A new addition, Chapter 8 captures the wisdom literature's depiction of the human pursuit of the knowledge of God. Here Crenshaw exhibits the great extent of his learning as he ably tackles the complicated relationship between wisdom, revelation, nature, conscience, and natural theology as they have emerged in the history of ideas. Whereas the mood of the Enlightenment encouraged a comprehensive pursuit of knowledge, the wisdom literature is essentially able to anticipate its eventual failure, reminding us of the limits of human experience and knowledge. Wisdom thus has ethical lessons for our epistemology, leading us to adopt a humble perspective of “mutual giving and receiving” in the pursuit of knowledge. Crenshaw concludes this remarkable chapter: “I for one am eternally grateful that Israel's sages did not abandon reason for faith but tried to the best of their ability to actualize a reciprocating touch that even Michelangelo did not envision when depicting the origin of humankind” (p. 225).

Chapter 9 offers a theological summary of “Wisdom's Legacy,” which, Crenshaw suggests, consists of three lessons: (1) a skepticism of doubting thoughts amidst an affirming faith, (2) an alternative to the overly optimistic structures of the Yahwistic worldview, and (3) an ability to cope with the realities of faithful religion in the midst of an increasingly complex world.

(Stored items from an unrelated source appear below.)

Se 9.455 -10.63 5.332
Se 5.749 -10.511 5.255
Se 6.245 -1.717 5.335
Ba 11.589 -8.201 5.526
Se 11.547 -4.89 5.918
B 11.54 -2.901 5.938
Ba 8.085 -4.233 6.653
B 8.599 -9.68 6.801
Se 2.475 -1.939 6.838
Se 8.548 -7.686 6.852
Se 13.029 -10.552 7.343
Ba 5.218 -8.34 7.845
Ba 10.386 -0.152 7.847
Ba 5.228 -0.199 7.861
Se 5.183 -5.172 7.952
Se 7.854 -10.571 8.361
Se 7.906 -1.893 8.843
B 12.322 -9.65 8.917
Se 12.419 -7.655 8.861
Ba 2.203 -4.292 9.034
Se 9.396 -4.733 9.992
Ba 9.317 -8.074 10.163
Se 11.446 -10.555 10.396
B 9.112 -2.532 10.369
Se 4.676 -10.527 10.471
Se 11.06 -1.891 10.452

One B vacancy (B7Ba14Se26, charge -2, atomic moments summing to 0.6 μB), loosely relaxed in r2SCAN+rVV10:
47
Lattice="10.4999 0 -0.0031 -0.0214 0 10.5063 5.2499 -12.5033 -0.0015" pbc="T T T"
Se 4.204 -1.897 0.101
Ba 6.351 -4.316 0.409
Se 6.213 -7.615 0.632
B 6.295 -9.6 0.709
Ba 13.38 -8.157 1.471
Se 7.799 -10.492 1.555
Se 3.208 -4.801 1.642
B 3.336 -2.811 1.591
Se 8.223 -2.006 1.664
Ba 5.351 -12.454 2.569
Se 10.491 -7.392 2.628
Ba 5.531 -0.152 2.591
Ba 10.426 -4.218 2.679
Se 2.745 -1.879 3.187
Se 13.233 -10.595 3.636
Ba 7.541 -8.092 3.742
Se 7.154 -4.856 3.733
B 4.197 -9.637 4.509
Se 4.184 -7.652 4.552
Ba 4.172 -4.298 4.968
Se 6.345 -1.998 5.094
Se 5.771 -10.499 5.247
Se 9.982 -2.018 5.195
Se 9.467 -10.658 5.299
Ba 11.583 -8.207 5.524
Se 11.501 -4.892 5.949
B 11.539 -2.9 5.951
B 8.627 -9.732 6.8
Ba 8.163 -4.292 6.798
Se 2.504 -1.956 6.83
Se 8.542 -7.729 6.857
Se 13.051 -10.577 7.341
Ba 5.277 -0.269 7.778
Ba 10.444 -0.127 7.848
Ba 5.228 -8.324 7.855
Se 5.195 -5.172 7.943
Se 7.923 -10.614 8.377
Se 7.916 -1.87 8.825
B 12.326 -9.682 8.913
Se 12.424 -7.688 8.863
Ba 2.202 -4.315 9.047
Se 9.378 -4.727 10.02
Ba 9.32 -8.08 10.197
Se 11.434 -10.597 10.374
B 9.113 -2.534 10.356
Se 4.701 -10.489 10.476
Se 11.052 -1.886 10.457

One interstitial Se atom (B8Ba14Se27, charge -2), loosely relaxed in r2SCAN+rVV10:
49
Lattice="10.4999 0 -0.0031 -0.0214 0 10.5063 5.2499 -12.5033 -0.0015" pbc="T T T"
Se 4.669 -10.519 0.063
Se 10.957 -2.06 0.128
Se 4.196 -1.697 0.269
Ba 6.293 -4.192 0.376
Se 6.185 -7.618 0.743
B 6.212 -9.597 0.803
Ba 13.369 -8.136 1.578
Se 7.696 -10.539 1.652
B 3.341 -2.674 1.734
Se 3.306 -4.685 1.799
Se 7.737 -1.762 2.106
Ba 15.715 -12.477 2.707
Ba 10.461 -12.185 2.709
Se 10.453 -7.472 2.7
Ba 10.46 -4.115 2.701
Se 2.687 -1.759 3.308
Se 7.104 -4.684 3.589
B 7.078 -2.674 3.677
Se 13.224 -10.542 3.754
Ba 7.55 -8.142 3.824
B 4.212 -9.6 4.601
Se 4.245 -7.62 4.632
Ba 4.125 -4.189 5.039
Se 6.222 -1.696 5.14
Se 9.966 -2.072 5.278
Se 5.751 -10.52 5.354
Se 11.743 -5.011 5.443
Se 9.446 -10.634 5.463
Ba 11.593 -8.183 5.656
B 11.358 -3.166 6.331
Ba 7.788 -4.221 6.639
B 8.552 -9.685 6.915
Se 2.536 -2.025 6.904
Se 8.483 -7.697 6.96
Se 13.051 -10.614 7.441
Ba 10.445 -0.288 7.947
Ba 5.197 -8.406 7.955
Se 5.207 -5.287 7.955
Se 10.449 -4.112 7.96
Ba 5.201 -0.225 7.952
Se 7.842 -10.613 8.471
B 12.345 -9.68 8.995
Se 12.423 -7.691 8.964
Se 7.868 -2.031 9.007
Ba 2.623 -4.227 9.281
B 9.544 -3.166 9.592
Ba 9.299 -8.169 10.25
Se 11.445 -10.627 10.445
Se 9.177 -5.004 10.494

One interstitial Se atom (B8Ba14Se27, charge -1, atomic moments summing to 0.6 μB), loosely relaxed in r2SCAN+rVV10:
49
Lattice="10.4999 0 -0.0031 -0.0214 0 10.5063 5.2499 -12.5033 -0.0015" pbc="T T T"
Se 4.679 -10.505 0.072
Se 10.984 -2.049 0.08
Se 4.194 -1.734 0.279
Ba 6.31 -4.206 0.353
Se 6.203 -7.609 0.727
B 6.234 -9.588 0.797
Ba 13.37 -8.131 1.591
Se 7.718 -10.529 1.65
Se 3.306 -4.702 1.844
B 3.341 -2.698 1.756
Se 7.778 -1.783 2.101
Ba 5.222 -12.438 2.706
Ba 10.461 -12.21 2.707
Se 10.459 -7.381 2.706
Ba 10.459 -4.085 2.701
Se 2.647 -1.781 3.317
Se 7.095 -4.7 3.553
B 7.071 -2.696 3.656
Se 13.215 -10.538 3.755
Ba 7.553 -8.134 3.814
B 4.198 -9.59 4.606
Se 4.229 -7.608 4.649
Ba 4.099 -4.212 5.059
Se 6.21 -1.738 5.13
Se 5.751 -10.5 5.344
Se 9.93 -2.051 5.324
Se 9.433 -10.647 5.451
Se 11.63 -4.99 5.504
Ba 11.588 -8.213 5.645
B 11.361 -3.092 6.307
Ba 7.782 -4.271 6.605
B 8.551 -9.691 6.907
Se 2.503 -2.049 6.942
Se 8.495 -7.702 6.958
Se 13.045 -10.622 7.442
Ba 5.2 -8.39 7.954
Se 5.205 -5.25 7.956
Se 10.446 -4.216 7.956
Ba 5.202 -0.21 7.955
Ba 10.446 -0.204 7.951
Se 7.854 -10.62 8.469
B 12.354 -9.688 9.005
Se 12.422 -7.698 8.964
Se 7.896 -2.049 8.966
Ba 2.622 -4.273 9.306
B 9.528 -3.094 9.616
Ba 9.319 -8.199 10.264
Se 9.256 -4.981 10.428
Se 11.471 -10.642 10.461

One interstitial Ba atom (B8Ba15Se26, charge +2), loosely relaxed in r2SCAN+rVV10:
49
Lattice="10.4999 0 -0.0031 -0.0214 0 10.5063 5.2499 -12.5033 -0.0015" pbc="T T T"
Se 4.845 -10.362 0
Ba 13.278 -12.493 0.069
Se 4.312 -1.772 0.161
Ba 6.391 -4.297 0.257
B 6.358 -9.474 0.83
Se 6.197 -7.519 0.779
Ba 13.334 -8.087 1.508
Se 3.322 -4.781 1.538
Se 7.826 -10.454 1.619
B 3.418 -2.803 1.566
Se 7.881 -1.962 2.295
Ba 10.542 -4.21 2.597
Se 10.444 -7.369 2.663
Ba 5.488 -12.405 2.819
Ba 10.356 -12.359 2.879
Se 2.682 -1.984 3.168
Se 13.217 -10.635 3.607
Se 7.118 -4.857 3.559
Ba 7.524 -8.115 3.8
B 7.062 -2.905 3.789
B 4.132 -9.61 4.492
Se 4.114 -7.643 4.573
Ba 4.102 -4.394 4.938
Se 9.95 -2.133 5.178
Se 5.714 -10.417 5.292
Se 6.24 -1.958 5.25
Se 9.323 -10.671 5.382
Ba 11.549 -8.3 5.56
Se 11.516 -4.985 5.921
B 11.51 -3.017 5.927
Ba 8.204 -4.603 6.608
Se 2.499 -2.032 6.734
B 8.508 -9.731 6.886
Se 8.504 -7.758 6.912
Se 12.937 -10.772 7.569
Ba 0.076 -0.117 7.618
Ba 4.946 -0.212 7.785
Ba 5.165 -8.294 7.88
Se 5.24 -5.144 7.878
Se 7.789 -10.594 8.461
Se 7.963 -2.19 8.549
Se 12.374 -7.7 8.844
B 12.177 -9.653 8.977
Ba 2.318 -4.323 8.976
B 9.438 -2.92 9.644
Se 9.535 -4.861 9.841
Ba 9.191 -7.989 10.198
Se 11.087 -10.419 10.438
Se 10.874 -1.856 10.427

One interstitial Ba atom (B8Ba15Se26, charge +1, atomic moments summing to 0.4 μB), relaxed in r2SCAN+rVV10:
49
Lattice="10.4999 0 -0.0031 -0.0214 0 10.5063 5.2499 -12.5033 -0.0015" pbc="T T T"
Se 4.871 -10.385 0.027
Ba 13.291 -12.5 0.078
Se 4.281 -1.786 0.156
Ba 6.379 -4.295 0.286
Se 6.21 -7.507 0.77
B 6.366 -9.471 0.876
Ba 13.385 -8.106 1.518
Se 3.304 -4.798 1.539
Se 7.883 -10.441 1.617
B 3.409 -2.821 1.573
Se 7.824 -1.949 2.298
Ba 10.513 -4.186 2.592
Se 10.462 -7.361 2.663
Ba 5.532 -12.334 2.802
Ba 10.345 -12.402 2.877
Se 2.652 -2 3.168
Se 13.226 -10.643 3.593
Se 7.129 -4.875 3.574
Ba 7.499 -8.121 3.786
B 7.013 -2.917 3.773
B 4.149 -9.614 4.474
Se 4.128 -7.638 4.579
Ba 4.094 -4.404 4.924
Se 9.944 -2.112 5.168
Se 5.727 -10.42 5.304
Se 6.213 -1.98 5.266
Se 9.357 -10.663 5.385
Ba 11.574 -8.297 5.554
Se 11.499 -4.976 5.924
B 11.496 -3.002 5.934
Ba 8.198 -4.584 6.61
Se 2.503 -2.029 6.728
B 8.522 -9.732 6.883
Se 8.503 -7.756 6.901
Se 12.949 -10.76 7.556
Ba 0.075 -0.124 7.616
Ba 4.964 -0.217 7.784
Ba 5.176 -8.314 7.896
Se 5.222 -5.145 7.885
Se 7.808 -10.602 8.457
Se 7.95 -2.167 8.526
Se 12.395 -7.697 8.852
B 12.193 -9.653 8.975
Ba 2.29 -4.305 8.981
B 9.422 -2.914 9.618
Se 9.505 -4.862 9.835
Ba 9.19 -8 10.198
Se 11.1 -10.419 10.428
Se 10.852 -1.854 10.433

One interstitial B atom (B9Ba14Se26, charge +3), loosely relaxed in r2SCAN+rVV10:
49
Lattice="10.4999 0 -0.0031 -0.0214 0 10.5063 5.2499 -12.5033 -0.0015" pbc="T T T"
Se 4.703 -10.475 0.014
B 9.059 -2.611 0.01
Se 9.361 -4.88 0.112
Ba 6.16 -4.313 0.1
Se 10.955 -1.999 0.11
Se 4.148 -1.796 0.1
Se 6.255 -7.6 0.646
B 6.293 -9.587 0.68
Ba 13.45 -8.129 1.422
Se 7.811 -10.517 1.49
B 3.426 -2.71 1.648
Se 3.358 -4.723 1.693
Se 8.035 -1.84 1.723
B 8.98 -5.738 1.833
Ba 10.515 -12.248 2.538
Se 10.173 -7.114 2.5
Ba 5.347 -12.293 2.669
Ba 10.977 -3.813 2.882
Se 7.684 -4.979 3.209
B 7.413 -2.987 3.161
Se 2.842 -1.763 3.257
Se 13.11 -10.487 3.631
Ba 7.347 -8.343 3.785
B 4.082 -9.584 4.537
Se 4.126 -7.594 4.544
Se 6.463 -2.199 4.622
Ba 4.049 -4.34 4.982
Se 9.431 -10.641 5.284
Se 5.607 -10.498 5.333
Se 9.984 -1.949 5.281
Ba 11.559 -8.205 5.625
Se 11.479 -4.855 6.051
B 11.536 -2.846 6.059
Ba 8.199 -4.396 6.613
B 8.547 -9.718 6.755
Se 8.464 -7.709 6.79
Se 2.527 -1.916 6.878
Se 13.016 -10.57 7.36
Se 5.241 -5.127 7.762
Ba 5.167 -8.343 7.87
Ba 5.241 -0.115 7.922
Ba 10.424 -0.104 7.968
Se 7.844 -10.624 8.319
B 12.336 -9.639 8.921
Se 12.382 -7.642 8.857
Se 7.94 -2.138 8.902
Ba 2.297 -4.301 9.047
Ba 9.264 -8.291 9.983
Se 11.506 -10.554 10.43

One interstitial B atom (B9Ba14Se26, charge +2, atomic moments summing to 0.5 μB), relaxed in r2SCAN+rVV10:
49
Lattice="10.4999 0 -0.0031 -0.0214 0 10.5063 5.2499 -12.5033 -0.0015" pbc="T T T"
Se 4.63 -10.523 0.009
Se 9.338 -4.879 0.047
B 9.124 -2.663 0.016
Ba 6.187 -4.33 0.118
Se 11.003 -1.967 0.13
Se 4.175 -1.801 0.103
Se 6.14 -7.632 0.609
B 6.215 -9.612 0.662
Ba 13.408 -8.123 1.423
Se 7.762 -10.517 1.461
B 3.426 -2.706 1.648
Se 3.364 -4.716 1.696
Se 8.044 -1.88 1.723
B 8.964 -5.789 1.814
Ba 10.514 -12.265 2.534
Se 10.307 -7.087 2.541
Ba 5.332 -12.328 2.669
Ba 10.94 -3.872 2.864
Se 7.71 -4.985 3.215
B 7.472 -3.008 3.211
Se 2.837 -1.765 3.255
Se 13.121 -10.492 3.642
Ba 7.399 -8.297 3.721
B 4.103 -9.576 4.525
Se 4.144 -7.589 4.531
Se 6.465 -2.186 4.637
Ba 4.068 -4.322 4.982
Se 9.436 -10.636 5.29
Se 5.636 -10.48 5.316
Se 9.994 -1.954 5.287
Ba 11.554 -8.179 5.599
Se 11.484 -4.848 6.071
B 11.548 -2.845 6.062
Ba 8.181 -4.379 6.635
B 8.548 -9.701 6.756
Se 8.459 -7.699 6.784
Se 2.543 -1.916 6.883
Se 13.012 -10.563 7.359
Se 5.222 -5.134 7.775
Ba 5.154 -8.326 7.864
Ba 5.251 -0.132 7.928
Ba 10.445 -0.119 7.977
Se 7.853 -10.6 8.329
Se 12.361 -7.636 8.846
B 12.31 -9.63 8.913
Se 7.988 -2.131 8.912
Ba 2.278 -4.28 9.072
Ba 9.214 -8.211 10.054
Se 11.449 -10.537 10.411

Se in place of one Ba atom (B8Ba13Se27, charge +2), relaxed in r2SCAN+rVV10:
48
Lattice="10.4999 0 -0.0031 -0.0214 0 10.5063 5.2499 -12.5033 -0.0015" pbc="T T T"
Se 6.295 -7.665 0.639
B 6.323 -9.64 0.704
Se 4.085 -4.808 1.387
Ba 13.522 -8.182 1.515
B 3.558 -2.934 1.467
Se 7.802 -10.608 1.56
Se 7.604 -1.988 2.096
Ba 15.696 -12.424 2.609
Se 10.603 -7.279 2.592
Ba 10.509 -12.264 2.695
Ba 10.211 -4.171 2.694
Se 2.592 -2.116 2.913
Se 13.244 -10.517 3.708
Ba 7.578 -8.131 3.701
B 7.02 -2.866 3.729
Se 7.151 -4.834 3.827
B 4.217 -9.574 4.587
Se 4.246 -7.578 4.695
Ba 4.083 -4.277 4.883
Se 6.218 -1.871 5.211
Se 5.805 -10.472 5.251
Se 9.431 -10.528 5.309
Se 9.986 -1.98 5.273
Ba 11.627 -8.176 5.562
Se 11.487 -4.882 5.982
B 11.547 -2.9 5.999
B 8.579 -9.61 6.811
Ba 8.263 -4.291 6.778
Se 2.569 -2.018 6.844
Se 8.52 -7.626 6.888
Se 13.138 -10.583 7.366
Ba 10.46 -12.452 7.708
Ba 0.083 -0.042 7.852
Ba 5.293 -8.386 7.957
Se 5.318 -4.9 8.197
Se 7.905 -10.548 8.382
B 12.42 -9.701 8.949
Se 12.493 -7.696 8.904
Ba 2.182 -4.449 9.044
Se 7.697 -1.933 9.107
B 9.153 -2.988 9.934
Se 8.736 -4.876 10.145
Se 6.06 -3.713 10.125
Ba 9.381 -8.221 10.219
Se 11.528 -10.649 10.392
Se 10.837 -2.193 10.435
Se 4.734 -10.559 10.48
Se 4.256 -1.891 10.45

Se in place of one Ba atom (B8Ba13Se27, charge +4), relaxed in r2SCAN+rVV10:
48
Lattice="10.4999 0 -0.0031 -0.0214 0 10.5063 5.2499 -12.5033 -0.0015" pbc="T T T"
Se 4.211 -1.804 0.131
Se 11.062 -2.022 0.227
Se 15.041 -10.928 0.359
Ba 6.402 -4.217 0.451
Se 6.233 -7.924 0.553
B 6.129 -9.858 0.67
Se 7.587 -11.012 1.381
Ba 13.424 -8.129 1.467
B 3.337 -2.714 1.596
Se 3.321 -4.686 1.781
Se 0.674 -0.155 1.884
Se 8.012 -1.83 2.218
Se 10.44 -7.583 2.54
Ba 10.637 -12.376 2.635
Ba 10.5 -4.239 2.801
Se 2.491 -1.714 3.1
Se 13.081 -10.512 3.672
Ba 7.502 -8.287 3.675
Se 7.269 -4.816 3.685
B 7.221 -2.818 3.701
B 4.144 -9.662 4.417
Se 4.292 -7.713 4.58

The final chapter gives a brief comparison of Israelite wisdom with its Egyptian and Mesopotamian neighbors.

Typical of Crenshaw's writing the book is eloquent and clear though, in an increasingly technological age, one wonders how texts like this will be received by undergraduates of the future. We can hope that it reinvigorates a love for language and good writing that takes time both to compose and to savor.

There are only a few minor faults that I can add to the brief criticism of historical method above. Crenshaw's chapter on Ecclesiastes typifies a minor weakness in his overall methodology. Perhaps so convinced by his own view, he fails to represent fully the arguments for reading Ecclesiastes as a whole as well as perspectives on the rhetoric and irony in Qohelet's individualistic and pessimistic tone. He also takes for granted the rather simple caricature of Deuteronomy (and Torah) as a tradition grounded in the absolute causality between deed and reward, despite the clear signs we get in Deuteronomy that Israel was not chosen for its greatness or merits (7:6–8; 9:6–8). (On the contrary, Israel's election in the past and rescue from a future day of apostasy are both grounded in Yahweh's free determination to love whomever he wills [30:1–20]). This caricature of course allows Crenshaw to separate wisdom, law and prophecy into their often overly neat categories. He needs to say more in answer to scholars who argue that a shared worldview exists between wisdom and law.

These of course hardly detract from a time-tested masterpiece. The book is essential to everyone with even the remotest of interests in the wisdom literature.